12 min read

postcards from the coromandel peninsula

postcards from the coromandel peninsula

day one // auckland to waiomu

we pack in the thick warm soup of the morning, both of us covered in a sticky sheen of sweat within minutes. cold showers and we’re cool for a few minutes before commenting again how much like singapore this humidity feels.

on the ferry there’s almost no difference between precipitation and cloud. the hazy outlines of the hauraki gulf islands sliding in and out of view as we glide between water and liquid air.

our journeying needs more time now we’re travelling in an electric car.

we stop, multiple times to replenish the battery, noting down battery usage, charging times, kilometres travelled. each stop, a slower kind of movement through time than we’ve been used to. i pull out my book and read while we wait. a distraction from the heat. we wind the windows down to let in as much of the breeze as we can. but its all hot air, inside and out.

our room for the night is a little studio unit by the sea. the light on the horizon across the firth of thames, the green of watermelon skin one minute and thin silvery lines the next. i watch it vibrating on the water, glistening on the foamy waves. the wind pushes hot and thick through one side of the room and out the other. not cool enough to do anything but slice softly through the stillness that was there when we arrived.

the local cafe closes too early for us to visit. so we order fish & chips from boomerang takeaways back one bay at te puru. the fish tastes fresh & delicious. the wedges perfectly crisp. a generous serving of both that we can’t finish.

we sit outside, watching the shifting colours in the darkening canvas of the sky. feeling the hot air on our sticky skin. it’s 8:30 in the evening before the cicadas show signs of calling it a night and there’s a cooler breeze reshaping the air between us.

i have a cold shower before bed, lying on top of cotton sheets, willing the breeze to keep moving through our room as we sleep. the incoming tide rolling like thunderclaps onto the rocky shore outside. the humming of the fan inside. one single cricket. these last three things i hear before i sleep.


day two // waiomu to blue haven, waitete bay

the water in the bay has transformed into white-capped rolling waves as a cyclone arrived during the night. i watch the white plastic chairs gradually being pushed sideways across the deck outside our room with each new gust of wind. the cyclone strong enough to shake our cabin.

Exercise requirements —
List the three last things the narrator hears before sleeping on day one, according to the Coromandel Peninsula travel text.

Source data —

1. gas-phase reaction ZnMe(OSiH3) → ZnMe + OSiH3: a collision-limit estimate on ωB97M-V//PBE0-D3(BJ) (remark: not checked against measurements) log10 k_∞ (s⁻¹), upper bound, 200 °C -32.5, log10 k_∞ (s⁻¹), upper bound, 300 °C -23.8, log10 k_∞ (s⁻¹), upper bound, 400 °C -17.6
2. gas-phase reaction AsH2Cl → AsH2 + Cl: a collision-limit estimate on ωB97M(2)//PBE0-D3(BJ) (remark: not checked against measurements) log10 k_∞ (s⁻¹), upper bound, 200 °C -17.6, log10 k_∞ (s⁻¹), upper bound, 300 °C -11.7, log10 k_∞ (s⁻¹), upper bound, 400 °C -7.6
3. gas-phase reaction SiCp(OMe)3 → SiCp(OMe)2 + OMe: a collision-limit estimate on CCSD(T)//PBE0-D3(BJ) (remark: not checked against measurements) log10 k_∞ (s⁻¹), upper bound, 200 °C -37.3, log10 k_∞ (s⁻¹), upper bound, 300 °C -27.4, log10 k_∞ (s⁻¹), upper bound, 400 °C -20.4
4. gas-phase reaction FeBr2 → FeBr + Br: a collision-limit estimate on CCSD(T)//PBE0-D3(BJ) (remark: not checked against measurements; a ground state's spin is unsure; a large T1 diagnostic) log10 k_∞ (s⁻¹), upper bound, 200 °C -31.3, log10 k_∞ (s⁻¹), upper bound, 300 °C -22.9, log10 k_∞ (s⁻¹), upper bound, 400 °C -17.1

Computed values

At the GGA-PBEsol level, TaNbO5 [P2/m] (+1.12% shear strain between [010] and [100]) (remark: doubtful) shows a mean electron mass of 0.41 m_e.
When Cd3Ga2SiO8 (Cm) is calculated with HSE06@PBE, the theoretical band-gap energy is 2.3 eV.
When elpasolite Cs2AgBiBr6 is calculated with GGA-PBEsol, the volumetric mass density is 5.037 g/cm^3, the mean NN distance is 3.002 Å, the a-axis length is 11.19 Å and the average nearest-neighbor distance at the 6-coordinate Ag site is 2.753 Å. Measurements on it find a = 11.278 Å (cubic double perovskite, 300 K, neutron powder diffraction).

Response to the task —
- the incoming tide rolling like thunderclaps onto the rocky shore outside
- the humming of the fan inside
- one single cricket